Oooo…lucky you, look at that, you got that second post from me after all.
I am very disenchanted with several things at my job…you may recall I am a Pagan who works in a Church. While I would love to tell you all about it blatantly I think, perhaps, I will take the advice of the candle in my bedroom and Choose Joy.
My birthday is tomorrow. I’ll be 56.
To that end, this past Saturday we took our oldest daughter and our granddaughter to Flanders Donuts where the World’s Best Donuts are made but in dreadfully limited supply. We got two dozen.
We then went, just about right next door to a building I swear was my dentist’s office when I was quite young. It has been Mystical Horizons for several years (decades?) now. I used to frequent their shop in Mystic and was saddened to hear that it closed a while back. Though I’d been by this one I had never been in this shop until Saturday.
I thought that was perfect! I would enter the shop for the very first time and so would my granddaughter. New Beginnings.
The shop is small, I won’t lie, but it was packed! More people just kept coming in. ALL women and most with small children–most were girls–some were moms with their daughters and others, like me, where grandmothers with their granddaughters. It was wonderful! The energy was striking as the kids stared wide-eyed into the cases pointing at glittering crystals, stones, statues, and all sorts of Paganware openly excited as they asked; what’s that?
My granddaughter was no different.
She wanted to see everything. She was amazed at the statues of Buddha, Ganesh, Kali, and several other Gods/Goddesses along with a particularly large and colorful Foo Dog near the register.
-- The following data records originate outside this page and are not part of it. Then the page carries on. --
DFT results

We ran r2SCAN+rVV10 shifted to the HSE06 gap on triclinic C₅H₁₁Cl₂O₃V (P-1, #2) and found that its refractive index at 589 nm for light polarized at 11° to a is 1.75, its refractive index at 589 nm at 36° to the c axis is 1.84 and its 589 nm refractive index along an indicatrix axis inclined at 26° to b is 1.87.

When triclinic C₁₆H₂₄Cl₂N₂O₄ (P-1, #2) is calculated with r2SCAN+rVV10 shifted to the HSE06 gap, the refractive index at 589 nm at 40° to the c axis is 1.60, the refractive index at 589 nm for light polarized at 49° to a is 1.79 and the 589 nm refractive index along an indicatrix axis inclined at 33° to b is 2.09.

When rhombohedral TiY₃K₃Se₈ (R-3m, #166) is calculated with r2SCAN+rVV10 shifted to the HSE06 gap, the ordinary-ray index of refraction at a wavelength of 589 nm is 2.90 and the n (E ∥ c, λ = 589 nm) is 2.53.

When monoclinic CuBS₂ (P2₁, #4) is calculated with r2SCAN shifted to the HSE06 gap, the n (E ∥ b, λ = 589 nm) is 3.13, the refractive index at 589 nm for light polarized at 12° to a is 3.25 and the refractive index at 589 nm at 14° to the c axis is 3.73.

When trigonal beryllium perrhenate (P-3m1, #164) is calculated with r2SCAN+rVV10 shifted to the HSE06 gap, the ordinary-ray index of refraction at a wavelength of 589 nm is 2.06 and the n (E ∥ c, λ = 589 nm) is 2.08.

When tetragonal FeCuKS₂ (I-4m2, #119) is calculated with r2SCAN shifted to the HSE06 gap, the ordinary-ray index of refraction at a wavelength of 589 nm is 2.47 and the n (E ∥ c, λ = 589 nm) is 2.26.

We ran r2SCAN shifted to the HSE06 gap on Ba2ZrTiN4 (P4mm) and found that its ordinary-ray index of refraction at a wavelength of 589 nm is 2.76 and its n (E ∥ c, λ = 589 nm) is 2.84.

We ran r2SCAN+rVV10 shifted to the HSE06 gap on C5H7ClN2NiO4 (Pna21) and found that its n (E ∥ a, λ = 589 nm) is 1.82, its n (E ∥ b, λ = 589 nm) is 1.79 and its n (E ∥ c, λ = 589 nm) is 1.65.

When monoclinic KGeAsSe₃ (P2₁/m, #11) is calculated with r2SCAN+rVV10 shifted to the HSE06 gap, the refractive index at 589 nm for light polarized at 35° to a is 3.22, the n (E ∥ b, λ = 589 nm) is 3.92 and the refractive index at 589 nm at 55° to the c axis is 4.31.

When orthorhombic FeLaBaO₄ (Pnma, #62) is calculated with r2SCAN+U shifted to the HSE06 gap, the n (E ∥ a, λ = 589 nm) is 2.12, the n (E ∥ b, λ = 589 nm) is 2.14 and the n (E ∥ c, λ = 589 nm) is 2.16.

We ran r2SCAN+rVV10 shifted to the HSE06 gap on BiSiSe3 (R-3) and found that its ordinary-ray index of refraction at a wavelength of 589 nm is 4.09 and its n (E ∥ c, λ = 589 nm) is 3.68.

We ran r2SCAN+rVV10 shifted to the HSE06 gap on RbNdSe2 (R-3m) and found that its ordinary-ray index of refraction at a wavelength of 589 nm is 2.48 and its n (E ∥ c, λ = 589 nm) is 2.31.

Her beautiful brown eyes were as wide as the Universe that was unfolding for her as she took it all in and my heart soared to heights it has not seen for a long time.
She was enthralled by the open bowls of rocks and crystals as she happily grabbed them up so grandma could buy them for her. The magnetized hematite balls fascinated her so she got a pair. I also bought her very first mojo bag, it’s a ladybug zip purse with her treasures inside.
She wanted to see the incense and the candles and; ‘what is that, grammy, what’s that do?’ at every blissful turn just like the other kids happily milling about.
Not once…not one single time…the whole while we were there did the shopkeeper admonish the excited children. She did not once tell them not to touch or get away or calm down or be quiet or anything. It was very clear she was gratefully enjoying the little raucous in her shop. In fact, she just kept welcoming them inside with sparkling eyes. Inviting them to explore all the Mystical Magickal Wonders of this vast universe as she helped give some of them, like my granddaughter, their very first taste of that sweet freedom to explore all that is out there, to ask, to wonder, to grow, to learn and ultimately to become who they are meant to be and not someone else’s idea of what they should be.
It was quite the wonderful day. It has recharged me and given me back some of what I’ve had to surrender, stifle, and honestly just outright choke down, working in a Church. It broke those bonds and reminded me of who I am. I sorely needed that. I didn’t realize how much I needed it until I was relating a small bit of this experience to someone today and they asked if Mystical Horizons was having some kind of Halloween thing and that’s why it was so busy with kids.
I had to stop myself from saying something like; the world is a lot bigger than this tiny place with its one little box and book. We really are the granddaughters of the witches your kind couldn’t burn, drown, press to death, hang, draw and quarter, mutilate, humiliate, or torture into submission and we are powerful, we are numerous, we are strong.
Instead I said something like; No, it was just a Saturday at Mystical Horizons.
(Surprise!)
The next time my granddaughter and I go out, I’m hoping to take her to Pandora’s Box. That’s another Paganware shop I’ve never been in…mostly because it looks like the parking sucks…but have always wanted to visit. We shall go for the first time together and I will bask in the joy of watching her light up as she begins her journey to herself.